Step1: Determination of the position of the car.

Using,

$\frac{1}{u} + \frac{1}{v} = \frac{1}{f}$

$\frac{1}{v} = \frac{1}{f} - \frac{1}{u}$

$\frac{1}{v} = \frac{1}{1.75} - \frac{1}{( - 10)}$

$\frac{1}{v} = \frac{1}{1.75} + \frac{1}{10} \ = \frac{47}{70}$

$v = \frac{70}{47} = 1.49m$

Thus, the car appears to be at 1.49m from the convex mirror.

Step2: Determination of the size and nature of the image.

Using,

$m = - \frac{v}{u}$

$m = \frac{ - 1.49}{( - 10)} = 0.149$

Thus, the size of the image of the car is 0.149 times the actual size of the car.

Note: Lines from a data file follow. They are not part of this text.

Learned estimates of DFT results for real and hypothetical materials.

trigonal ordered CsCeSe0.5S1.5 in P3m1, No. 156 was studied in ML-r2SCAN+rVV10, where its effective mass of holes equals 46 m₀.
tetragonal ordered Rb2Mg0.5Cd0.5SnTe4 in I-42m, No. 121 was studied in ML-DFT-r2SCAN, where its predicted band-gap energy equals 1.29 eV.
crystalline RuTa/HfSiO4 was studied in ML-DFT-r2SCAN (remark: a learned potential made the glass; this method failed a lab check), where its effective work function equals 4.36 eV.
Within ML-DFT-r2SCAN, Ba5SnLa3 in P63/mcm is found to have an elastic shear modulus of 9.5 GPa.
C16H14S4 in P21/c was studied in ML-DFT-r2SCAN, where its high-frequency dielectric constant ε∞ equals 3.54.
Within ML-DFT-r2SCAN, Bi2CdSnO6 in P21/c is found to have an E_form of -1.43 eV atom⁻¹.
Within ML-DFT-r2SCAN, Cd2Si2SbAs3 in P1 is found to have a static dielectric constant κ of 14.6.
Rh (100)/monolayer WSe2 was studied in ML-r2SCAN+rVV10 with HSE06 band edges (remark: this method failed a lab check), where its φBn equals 0.96 eV.
Within ML-HSE06 + spin-orbit coupling, the GaAs1−xPx (x = 0.125)/GaAs1−xSbx (x = 0.1875) heterojunction grown on Si0.25Ge0.75(001) (remark: this method failed a lab check) is found to have a conduction band step from GaAs0.875P0.125 to GaAs0.8125Sb0.1875 of -0.08 eV.
Within ML-DFT-r2SCAN, a (110) slab of tetragonal Fe8Pt in I4/mmm, No. 139 is found to have a surface formation energy of 2.34 J/m^2.
cubic Ti3Au4Pt4 in I-43m, No. 217 was studied in ML-DFT-r2SCAN, where its E_form equals -0.60 eV atom⁻¹.
Ge on Mg's site in CuMg2GaSe4 in I-42m was studied in ML-DD-RSH-CAM (remark: further charges may be stable), where its charge-state transition level (+/0) referenced to the VBM equals 1.78 eV.
Sr3Al2O6 in R3 was studied in ML-optB86b-vdW, where its predicted band-gap energy equals 3.37 eV.
The (01-12) surface of Cs3NaSi6P2Pt3 in R-3 was studied in ML-DFT-PBEsol, where its surface formation energy equals 0.48 J/m^2.
Within ML-r2SCAN+rVV10 with HSE06 band edges, a film of Ac (100) [Fm-3m] on RbDyS2 (10-11) [R-3m] (remark: this method failed a lab check; 4f levels left out) is found to have a φBn of 0.15 eV.
Within ML-DFT-r2SCAN, hexagonal Na3La9O3(YO3)8 in P-62m, No. 189 is found to have an electronic contribution to the dielectric constant from r2SCAN of 3.91.
amorphous Si0.58Al0.22Zr0.15B0.05O1.865 was studied in ML-DFT-r2SCAN (remark: a learned potential made the glass), where its static relative permittivity εr equals 5.93.
Sc4C3 (100) [I-43d]/Si (100) [Fd-3m], coincidence cell 2 was studied in ML-r2SCAN+rVV10 with HSE06 band edges, where its valence band step from Si to Sc4C3 equals 0.67 eV.
Pt3Sn (111) on a rock salt-type CaO (110) substrate was studied in ML-r2SCAN+rVV10 with HSE06 band edges, where its φBn equals 2.53 eV.
The (010) surface of Sc2SiSe5 in Imm2 was studied in ML-r2SCAN+rVV10, where its surface formation energy equals 0.37 J/m^2.
Within ML-r2SCAN+rVV10, the (102) surface of KCu3WS4 in P2 (from the bulk band edges) is found to have an ionisation energy of 4.36 eV.
Na3Cr2P3S12 in P21/c (temperature: 300) was studied in ML-DFT-r2SCAN, where its isotope-pure κph at T = 300 K, averaged over directions (BTE, r2SCAN) equals 0.65 W m-1 K-1.
Within ML-DFT-r2SCAN, Th3P4-type Th3As4 (remark: without LO-TO splitting) is found to have a highest-frequency Γ mode without LO–TO splitting of 186 1/cm.
triclinic Cr4O7 in P-1, No. 2 was studied in ML-r2SCAN+U, where its elastic shear modulus equals 113 GPa.
amorphous Ga0.64Ta0.36OxNy (N/(N+O) = 0.62) was studied in ML-DFT-r2SCAN (remark: a learned potential made the glass), where its static relative permittivity εr equals 17.5.
Within ML-HSE06 + spin-orbit coupling, the AlxGa1−xAs (x = 0.875)/GaAs1−xPx (x = 0.25) heterojunction grown on GaAs(001) (remark: this method failed a lab check) is found to have a valence band step from GaAs0.75P0.25 to Al0.875Ga0.125As of -0.44 eV.
a film of SrRuO3 (010) [Pnma] on TaVO5 (010) [Pnma] was studied in ML-r2SCAN+rVV10 with HSE06 band edges (remark: this method failed a lab check), where its φBn equals 0.29 eV.
I4/mcm TiSb2(110) on I4/mmm NbGa3(112) was studied in ML-r2SCAN+rVV10 (remark: this method failed a lab check), where its separation work equals 2.17 J/m^2.
Within ML-DFT-r2SCAN, Ce4Np3Ge2O12 in Immm is found to have a predicted band-gap energy of 0.00 eV.
Within ML-HSE06 + spin-orbit coupling, the AlSb/AlAs1−xSbx (x = 0.8125) heterojunction grown on InAs(001) (remark: this method failed a lab check) is found to have a valence band step from AlAs0.1875Sb0.8125 to AlSb of 0.12 eV.
Within ML-r2SCAN+rVV10, amorphous In0.55Sn0.27Ga0.11Al0.07O1.635 (remark: a learned potential made the glass) is found to have a formation energy relative to the pure elements of -1.89 eV atom⁻¹.
a Ru2Si/GaSb (110) stack was studied in ML-DFT-r2SCAN, where its interfacial energy σ equals 0.87 J/m^2.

Since, 'm' is positive, so image of the car is erect or upright.

Answer 2

ANSWER

Given,

Radius of Curvature, r = 3.5cm

Object distance i.e distance of mirror from car is -10m.(u)

Now we know that >

Focal length, f = $\dfrac{3.5}{2}$

=> f = 1.75 cm.

Image distance, v =?

Now, by using mirror formula we have >

$\dfrac{1}{v} + \dfrac{1}{u} = \dfrac{1}{f}$

$\implies \dfrac{1}{v} - \dfrac {1}{10} = \dfrac{1}{1.75}$

$\implies \dfrac{1}{v} =\dfrac {1}{1.75} + \dfrac {1}{10}$

$\implies \dfrac{1}{v} =+0.67 cm$

$\implies v =+ 1.49cm$

Hence the image is formed at a distance of 1.49cm from focal length.

Now,

magnification = $\dfrac{ - height\:of\:image}{height\:of\:Object}$

$\implies m =\dfrac{-v}{u}$

$\implies m = \dfrac{-(-1.49)} {10}$

$\implies m = +0.149$

Hence the height of image is 0.149 times more than object height.

Since, magnification is positive and image distance is also positive,hence the image formed is virtual,erect and smaller in size than the object.